Released: March 2010
Platforms: Xbox 360, PS3 & PC
Modes: Single-player, Multi-player
Developer: Electronic Arts
The question I get most asked about this game at work is, "Is this better than Call of Duty?". And I never know how to answer. Call me crazy, but I don't believe this game is like COD, in many ways. Sure, it is similiar, I'm not denying that, but alot of aspects are different. The controls are similar (apart from the knife and crouch buttons being swapped, which stumped me for a while) and like COD, Russia is demonised and seen as 'the bad guys', a role later given to the American army, seeming to be just as bad nearer the end. However, the characters are far more likeable, the storyline less about the army, and more about the people involved. However, the campaign is shorter, and the graphics slightly less amazing. The Multiplayer is the most different thing, far more complex, with alot more teamwork involved, and, dare I say it, more fun ?
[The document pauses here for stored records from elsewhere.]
DFT results

- La2CuO4 [Cmce], +1.5% uniaxial strain along [010]: PBEsol+DMFT theoretical energy band gap 0.95 eV
- Y3HfO [Pm-3m, no. 221]: HSE06 theoretical energy band gap 0.00 eV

First-principles data

crystal & symmetry & case & method & remark & total spin moment per cell [Bohr magnetons] & max. atomic spin moment m$_{s}$ [Bohr magnetons] \\
\hline
Ca$_{5}$As$_{4}$P$_{4}$ & C2/m & neutral vacant calcium site (site 2 of 3), 26-atom cell & DFT (LDA) & doubtful: the moment doesn't fit the electron count, so bands are partly filled on this k-mesh & 1.054 & 0.084 \\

Now that the Call of Duty comparison is out the way, I can actually start talking about the game itself. You play (for the vast majority of the game) Private Preston Marlowe, and with your squad mates, technology expert Private Terrance Sweetwater, demolitions specialist Private George Haggard Jr., and squad leader Sergeant Samuel Redford, you make up the misfit company in a fictional United States Army battalion known as "Bad Company", viewed as "dispensable" in the eyes of the army. Your mission is to secure a dangerous weapon of mass destruction codenamed as "Aurora" that originated in World War II.
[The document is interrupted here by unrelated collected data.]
{"compound": "perovskite KTaO3", "system": "(001) film at -2% biaxial strain, space group P4mm, pseudocubic axes a ≤ b, single domain at 0 K and fixed strain", "method": "r2SCAN+rVV10 with PBEsol's Born charges and ε∞", "remark": "this method missed its lab check; the cell is polar, so this may be a frozen ferroelectric's response; the soft mode is very sensitive to the pseudopotentials", "through-thickness large-signal dielectric constant κ for a ±1 MV/cm field swing": 31.1, "out-of-plane polarization change ΔP⊥ under a field of 1 MV/cm applied in the stiffer sense [μC cm⁻²]": 2.41, "energy density ∫E dP on charging to 1 MV/cm in the stiffer of the two out-of-plane directions [J/cm³]": 1.10}
{"compound": "Ruddlesden-Popper phase Sr2TiO4 with 2 Hf substituted for Ti in a cell of 4 formula units", "system": "lowest arrangement found, stress-free, space group P21/c, the ideal Ruddlesden-Popper cell's axes a ≤ b, single domain at 0 K and fixed strain", "method": "r2SCAN+rVV10 with PBEsol's Born charges and ε∞", "remark": "this method missed its lab check", "ΔD/(ε0 ΔE) along b between E = ±1 MV/cm": 37.8, "induced polarization ΔP along b at E = 1 MV/cm [μC cm⁻²]": 3.26, "Wst (1 MV/cm, E ∥ b) [J/cm³]": 1.63}
{"compound": "perovskite (SrTiO3)_8 containing 1 Ti-site Al and 1 O-site F", "system": "lowest-energy config. found, stress = 0, SG P1, pseudocubic a ≤ b ≤ c, single domain, 0 K, const. strain", "method": "GGA-PBEsol", "remark": "the same calculation in r2SCAN+rVV10 missed its lab check; the cell is polar, so this may be a frozen ferroelectric's response; its symmetry isn't settled; omits the quantum motion that keeps real SrTiO3 non-polar", "large-signal permittivity along a over ±1 MV/cm": 142, "induced polarization P_ind (1 MV/cm, E ∥ a, stiffer sense) [μC cm⁻²]": 11.20, "stored energy density ∫E dP from 0 to 1 MV/cm along a, in the stiffer sense [J/cm³]": 4.54, "change in a-axis polarization from 0 to 1 MV/cm for the field polarity with the larger response [μC cm⁻²]": 13.76, "a-axis stored energy density U at 1 MV/cm for the softer polarity [J/cm³]": 5.13}
{"compound": "rutile modification of TiO2", "system": "(100) film at 0% biaxial strain, space group I212121, the ideal rutile cell's axes, single domain at 0 K and fixed strain", "method": "GGA-PBEsol", "remark": "the same calculation in r2SCAN+rVV10 missed its lab check; its symmetry isn't settled; undoped rutile TiO2 comes out much too soft", "through-thickness large-signal dielectric constant κ for a ±1 MV/cm field swing": 264, "induced out-of-plane polarisation at a field of 1 MV/cm [μC cm⁻²]": 23.28, "capacitive energy density at 1 MV/cm (E ⊥ film plane) [J/cm³]": 9.42}
{"compound": "rutile TiO2 codoped with 2 Zn_Ti and 4 Ta_Ti per 12 f.u.", "system": "lowest arrangement found, stress-free, space group Cmm2, the ideal rutile cell's axes a ≤ b, single domain at 0 K and fixed strain", "method": "r2SCAN+rVV10 with PBEsol's Born charges and ε∞", "remark": "this method missed its lab check; undoped rutile TiO2 comes out much too soft", "ΔD/(ε0 ΔE) along b between E = ±1 MV/cm": 78.2, "induced polarization ΔP along b at E = 1 MV/cm [μC cm⁻²]": 6.84, "Wst (1 MV/cm, E ∥ b) [J/cm³]": 3.37}
{"compound": "perovskite SrTiO3", "system": "(111) film clamped to the lattice of SrIrO3, space group Cc, pseudocubic axes a ≤ b ≤ c, single domain at 0 K and fixed strain", "method": "GGA-PBEsol", "remark": "the same calculation in r2SCAN+rVV10 missed its lab check; functionals disagree on how polar it is; seems to include a switch that may be irreversible; the cell is polar, so this may be a frozen ferroelectric's response; its symmetry isn't settled; omits the quantum motion that keeps real SrTiO3 non-polar", "through-thickness large-signal dielectric constant κ for a ±1 MV/cm field swing": 372, "out-of-plane polarization change ΔP⊥ under a field of 1 MV/cm applied in the stiffer sense [μC cm⁻²]": 26.63, "energy density ∫E dP on charging to 1 MV/cm in the stiffer of the two out-of-plane directions [J/cm³]": 5.39}
{"compound": "Ca-substituted perovskite BaZrO3 (4 Ca on Ba sites per 8 formula units)", "system": "one quasi-random cell, stress-free, space group Pm, pseudocubic axes a ≤ b ≤ c, single domain at 0 K and fixed strain", "method": "GGA-PBEsol", "remark": "not checked against measurements; the perovskite cell's tilts and polarity may come from its cation order; the cell is polar, so this may be a frozen ferroelectric's response", "ΔD/(ε0 ΔE) along b between E = ±1 MV/cm": 57.7, "induced polarization ΔPb at 1 MV/cm (E ∥ b, polarity with the weaker response) [μC cm⁻²]": 4.96, "energy storage density at 1 MV/cm along b, in the stiffer direction [J/cm³]": 2.53, "induced polarisation along the b axis at 1 MV/cm (softer polarity) [μC cm⁻²]": 5.08, "charged energy density for a b-axis field of 1 MV/cm with the dielectrically softer polarity [J/cm³]": 2.62}
{"compound": "anatase TiO2 with 2 In for Ti and 2 Ta for Ti in 8 formula units", "system": "lowest arrangement found, stress-free, space group P-1, the ideal anatase cell's axes a ≤ b, single domain at 0 K and fixed strain", "method": "GGA-PBEsol", "remark": "the same calculation in r2SCAN+rVV10 missed its lab check", "ΔD/(ε0 ΔE) along b between E = ±1 MV/cm": 49.6, "induced polarization ΔP along b at E = 1 MV/cm [μC cm⁻²]": 4.30, "Wst (1 MV/cm, E ∥ b) [J/cm³]": 2.09}
{"compound": "La-substituted rutile TiO2 (8-f.u. supercell, 2 La_Ti, 1 oxygen vacancy)", "system": "lowest-energy config. found, film: (110), biaxial strain: -2%, SG P1, axes: ideal rutile with a ≤ b, single domain, const. strain, T = 0 K", "method": "DFT-LDA", "remark": "the same calculation in r2SCAN+rVV10 missed its lab check; the rutile cell is probably only metastable; the rutile cell is partly reconstructed; for one orientation of the dopants; undoped rutile TiO2 comes out much too soft", "through-thickness large-signal dielectric constant κ for a ±1 MV/cm field swing": 13.4, "out-of-plane polarization change ΔP⊥ under a field of 1 MV/cm applied in the stiffer sense [μC cm⁻²]": 1.09, "energy density ∫E dP on charging to 1 MV/cm in the stiffer of the two out-of-plane directions [J/cm³]": 0.54}
{"compound": "Lu-substituted rutile TiO2 (16-f.u. supercell, 2 Lu_Ti, 1 oxygen vacancy)", "system": "lowest-energy configuration found, relaxed to zero stress, space group P1, ideal rutile axes with a ≤ b, single domain at 0 K and constant strain", "method": "GGA-PBEsol", "remark": "the same calculation in r2SCAN+rVV10 missed its lab check; the rutile cell can't hold a distortion that may lower it; seems to include a switch that may be irreversible; the cell is polar, so this may be a frozen ferroelectric's response; undoped rutile TiO2 comes out much too soft", "effective dielectric constant along the c axis over a ±1 MV/cm field range": 220, "field-induced polarization at 1 MV/cm along c (stiffer field polarity) [μC cm⁻²]": 14.60, "energy-storage density W at E = 1 MV/cm (E ∥ c, stiffer polarity) [J/cm³]": 7.15, "field-induced polarization at 1 MV/cm along c (softer field polarity) [μC cm⁻²]": 24.18, "U_stored (E = 1 MV/cm, E ∥ c, softer polarity) [J/cm³]": 10.50}
{"compound": "(Ta, N) co-doped rutile TiO2 with 1 Ta replacing Ti and 1 N replacing O in 8 formula units", "system": "most stable configuration found, fully relaxed cell, monoclinic Cm, parent rutile axes with a ≤ b, monodomain, constant strain, T = 0 K", "method": "DFT-LDA", "remark": "the same calculation in r2SCAN+rVV10 missed its lab check; undoped rutile TiO2 comes out much too soft", "effective dielectric constant along the c axis over a ±1 MV/cm field range": 149, "field-induced polarization at 1 MV/cm along c (stiffer field polarity) [μC cm⁻²]": 12.27, "energy-storage density W at E = 1 MV/cm (E ∥ c, stiffer polarity) [J/cm³]": 5.83, "field-induced polarization at 1 MV/cm along c (softer field polarity) [μC cm⁻²]": 14.02, "U_stored (E = 1 MV/cm, E ∥ c, softer polarity) [J/cm³]": 6.84}
{"compound": "rutile TiO2 with 2 Al for Ti and 1 O vacancy in 16 formula units", "system": "lowest arrangement found, (101) film clamped to the lattice of MoO2, space group P1, the ideal rutile cell's axes, single domain at 0 K and fixed strain", "method": "DFT-LDA", "remark": "the same calculation in r2SCAN+rVV10 missed its lab check; the rutile cell can't hold a distortion that may lower it; for one orientation of the dopants; seems to include a switch that may be irreversible; the cell is polar, so this may be a frozen ferroelectric's response; undoped rutile TiO2 comes out much too soft", "through-thickness large-signal dielectric constant κ for a ±1 MV/cm field swing": 161, "out-of-plane polarization change ΔP⊥ under a field of 1 MV/cm applied in the stiffer sense [μC cm⁻²]": 8.64, "energy density ∫E dP on charging to 1 MV/cm in the stiffer of the two out-of-plane directions [J/cm³]": 4.16}
{"compound": "Mg-substituted rutile TiO2 (8-f.u. supercell, 1 Mg_Ti, 1 oxygen vacancy)", "system": "most stable configuration found, (110)-oriented film coherently strained on MoO2, P1 symmetry, axes of the ideal rutile cell with a ≤ b, monodomain, 0 K, fixed strain", "method": "DFT-LDA", "remark": "the same calculation in r2SCAN+rVV10 missed its lab check; for one orientation of the dopants; the cell is polar, so this may be a frozen ferroelectric's response; undoped rutile TiO2 comes out much too soft", "through-thickness large-signal dielectric constant κ for a ±1 MV/cm field swing": 39.7, "out-of-plane polarization change ΔP⊥ under a field of 1 MV/cm applied in the stiffer sense [μC cm⁻²]": 3.33, "energy density ∫E dP on charging to 1 MV/cm in the stiffer of the two out-of-plane directions [J/cm³]": 1.63}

The majority of the time, this game doesn't take itself very seriously, which is very refreshing with the constant output of games with oh-so-serious plots and characters. The campaign is available on three different difficulties, and for some parts I found it much less frustrating converting to easy (dispite my hobby, I seem to be very bad at video games, NO JOKE) especially when you have to harpoon down those infernal helicoptors. Gravity takes a big role in this game, as bullets and missiles have a dendency to sink the further away they get from you, meaning you have to aim very carefully and take that into account while fighting a particularly difficult/annoying foe.
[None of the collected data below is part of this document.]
DFT results

When interstitial Pd (Pd$_{\mathrm{i}}$) diffusion in zincblende zinc telluride (F$\bar{4}$3m, No. 216) (net charge 0) is calculated with HSE06, the migration energy (E$_{m}$) for three-dimensional transport is 0.20 eV.

When the point defect Cd$_{\mathrm{Hg}}$ in Hg$_{3}$CdS$_{4}$ (mercury cadmium sulfide) (Pmn2$_{1}$, No. 31) (2a site at x = 0, y = 0.17, z = 0, growth conditions giving the lowest defect formation energy) is calculated with r2SCAN+rVV10 with HSE06 band edges, the charge-state +2 formation energy (E$_{F}$ at the VB maximum) is 0.65 eV and the charge-state 0 formation energy (E$_{F}$ at the VB maximum) is -0.09 eV.

We ran r²SCAN on the (101) face of Ba$_{3}$Ti$_{2}$S$_{7}$ (barium titanium sulfide) (I4/mmm, No. 139) (top layer a half layer of Ba, then S) and found that its isotropic part of the surface stress tensor (positive for tension) is 0.5 N/m.

We ran r²SCAN on the (010) face of Ga$_{8}$Ge (gallium germanide) (Fmmm, No. 69) (top layer 3 Ga, then Ga$_{2}$Ge) and found that its change in distance of the outermost Ga atoms from the slab midplane on relaxation is -0.02 Å.

When the (100) intermetallic YZn$_{3}$ surface (Pnma, No. 62) (top layer Zn, then Zn and, on the other side, top layer Zn, then YZn) is calculated with r²SCAN, the averaged surface energy E$_{surf}$ is 1.32 J m-2 and the tensile surface stress averaged over both faces and all in-plane directions is 0.6 N/m.

When Sm on Sr's site in Sr5Ge2N6 (C2/c) (site 8f at 0.16 0.41 0.72) is calculated with r2SCAN with HSE06 band edges (remark: 4f levels left out), the trap level E$_{t}$ − E$_{v}$ (+1/0) is 2.50 eV and the trap depth E$_{c}$ − E$_{t}$ (+1/0) is 0.01 eV.

When the point defect Se$_{\mathrm{S}}$ in Mg$_{2}$SeS (R$\bar{3}$m, No. 166) (in the growth limit that most favours this defect) is calculated with r2SCAN with HSE06 band edges, the formation energy (E$_{F}$ = E$_{g}$/2) is -0.08 eV.

When the (110) Cs$_{2}$LiCoC$_{6}$N$_{6}$ surface (Fm$\bar{3}$m, No. 225) (top layer 2 N, then 2 C, from the bulk band edges) is calculated with HSE06, the E$_{vac}$ − E$_{VBM}$ is 9.2 eV.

Calculated properties

Q: What does DFT-r2SCAN give for Mg₃Hg₂O₅ in C2/m, monoclinic?
A: The density is 8.035 g/cm3, the average nearest-neighbor distance ⟨d_NN⟩ is 2.161 angstrom, the length of lattice vector a is 10.35 angstrom, the unit-cell edge length b is 3.098 angstrom, the lattice parameter c is 8.104 angstrom and the cell angle beta (conventional cell) is 118.2 degrees.

Q: What does DFT-r2SCAN give for tantalum digermanide (TaGe₂) in I4/mcm, tetragonal?
A: The density is 10.04 g/cm3, the average nearest-neighbor distance ⟨d_NN⟩ is 2.705 angstrom, the length of lattice vector a is 6.308 angstrom, the lattice parameter c is 5.420 angstrom and the ⟨d⟩ from the Ge site to its 15 NNs is 3.134 angstrom.
Experimentally, TaGe2 (CrSi2 type, P6222) has a density of 11.392 g/cm³ (X-ray density).

Task: estimate the DFT-r2SCAN result for sphalerite zinc selenide (-2% biaxial strain parallel to (110)).
Answer: density 5.404 g/cm3, average nearest-neighbor distance ⟨d_NN⟩ 2.426 angstrom, minimum distance from Se to its nearest neighbors 2.426 angstrom, maximum first-shell Se–neighbour separation r_max 2.442 angstrom and lattice strain Δd/d_0 of the (110) planes 1.613 %
When unstrained ZnSe (cubic, F-43m) is measured, the density is 5.3 g/cm³.

Task: estimate the DFT-PBEsol result for NiAs-type nickel(II) telluride.
Answer: density 8.741 g/cm3, average nearest-neighbor distance ⟨d_NN⟩ 2.613 angstrom, lattice parameter c 5.184 angstrom and ⟨d⟩ from the Ni site to its 6 NNs 2.620 angstrom
Measurements on it find a density of 8.47 g/cm³ (imgreite, calculated from X-ray cell) and a = 3.96, c = 5.37 Å (NiAs type (B8)).

Q: What does DFT-r2SCAN give for Cs₂NaLiSe₂ in P4̄m2, tetragonal?
A: The density is 3.965 g/cm3, the average nearest-neighbor distance ⟨d_NN⟩ is 3.120 angstrom, the Na–neighbour distance averaged over the 4 closest atoms is 2.840 angstrom and the Li–neighbour distance averaged over the 4 closest atoms is 2.840 angstrom.

Q: What does DFT-HSE06 give for Bi2Te3 in R-3c?
A: The density is 7.010 g/cm3, the average nearest-neighbor distance ⟨d_NN⟩ is 3.109 angstrom, the length of lattice vector a is 7.900 angstrom, the lattice parameter c is 21.06 angstrom and the ⟨d⟩ from the Te site to its 8 NNs is 3.656 angstrom.
In experiments on Bi2Te3 (R-3m), the density is 7.7 g/cm³ (300 K).

Task: estimate the DFT-r2SCAN result for Ni3InSn2 in R32.
Answer: density 8.558 g/cm3, average nearest-neighbor distance ⟨d_NN⟩ 2.551 angstrom, length of lattice vector a 6.846 angstrom, lattice parameter c 15.16 angstrom, Sn–neighbour distance averaged over the 6 closest atoms 2.600 angstrom and In–neighbour distance averaged over the 6 closest atoms 2.626 angstrom

Q: What does DFT-r2SCAN give for BeCu2Cl4 in I-42m?
A: The density is 3.287 g/cm3, the average nearest-neighbor distance ⟨d_NN⟩ is 2.114 angstrom, the length of lattice vector a is 5.377 angstrom, the lattice parameter c is 9.712 angstrom and the ⟨d⟩ from the Cl site to its 3 NNs is 2.222 angstrom.

Q: What does DFT-r2SCAN give for CuBiTiS₄ in Imma, orthorhombic?
A: The density is 5.103 g/cm3, the average nearest-neighbor distance ⟨d_NN⟩ is 2.405 angstrom, the length of lattice vector a is 7.291 angstrom, the unit-cell edge length b is 7.485 angstrom, the lattice parameter c is 10.70 angstrom and the ⟨d⟩ from the Ti site to its 6 NNs is 2.485 angstrom.

Q: What does DFT-r2SCAN give for thallium hexafluoroantimonate (TlSbF₆) in R3̄, rhombohedral?
A: The density is 5.660 g/cm3, the average nearest-neighbor distance ⟨d_NN⟩ is 2.030 angstrom, the lattice parameter c is 7.719 angstrom and the ⟨d⟩ from the Sb site to its 6 NNs is 1.898 angstrom.
In experiments on it, c = 7.95 Å (powder X-ray diffraction).

Task: estimate the DFT-r2SCAN result for NbNi₂ in Immm, orthorhombic.
Answer: density 9.059 g/cm3, average nearest-neighbor distance ⟨d_NN⟩ 2.572 angstrom, length of lattice vector a 2.808 angstrom, unit-cell edge length b 3.485 angstrom, lattice parameter c 7.879 angstrom and ⟨d⟩ from the Ni site to its 12 NNs 2.633 angstrom

Q: What does DFT-r2SCAN give for InGa₂Al₃P₆ in P3m1, trigonal?
A: The density is 3.388 g/cm3, the average nearest-neighbor distance ⟨d_NN⟩ is 2.384 angstrom, the length of lattice vector a is 3.905 angstrom, the lattice parameter c is 19.34 angstrom and the d_avg (P site to first-shell neighbours) is 2.395 angstrom.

The multiplayer is the biggest draw to this game. The predesesor (Battlefield: Bad Company I) was easily the best multiplayer of it's time, going further than the usual "Team Deathmatch" basics than most other games stuck to in previous years. This one contains four multiplayer game modes, not completely different from each other, but very similiar to the one mode in the previous game. If you have not played the previous, it may take a while to get used to it and make proper use of the 'squads', but once you do, it'll easily be your favourite multiplayer game.
So yes, it's a stereotypical first-person shooter as the far-too-short campaign goes and the controls, but not so in a multiplayer with endess possibilities, and a noticeable lack of annoying kids (you know what I'm talking about).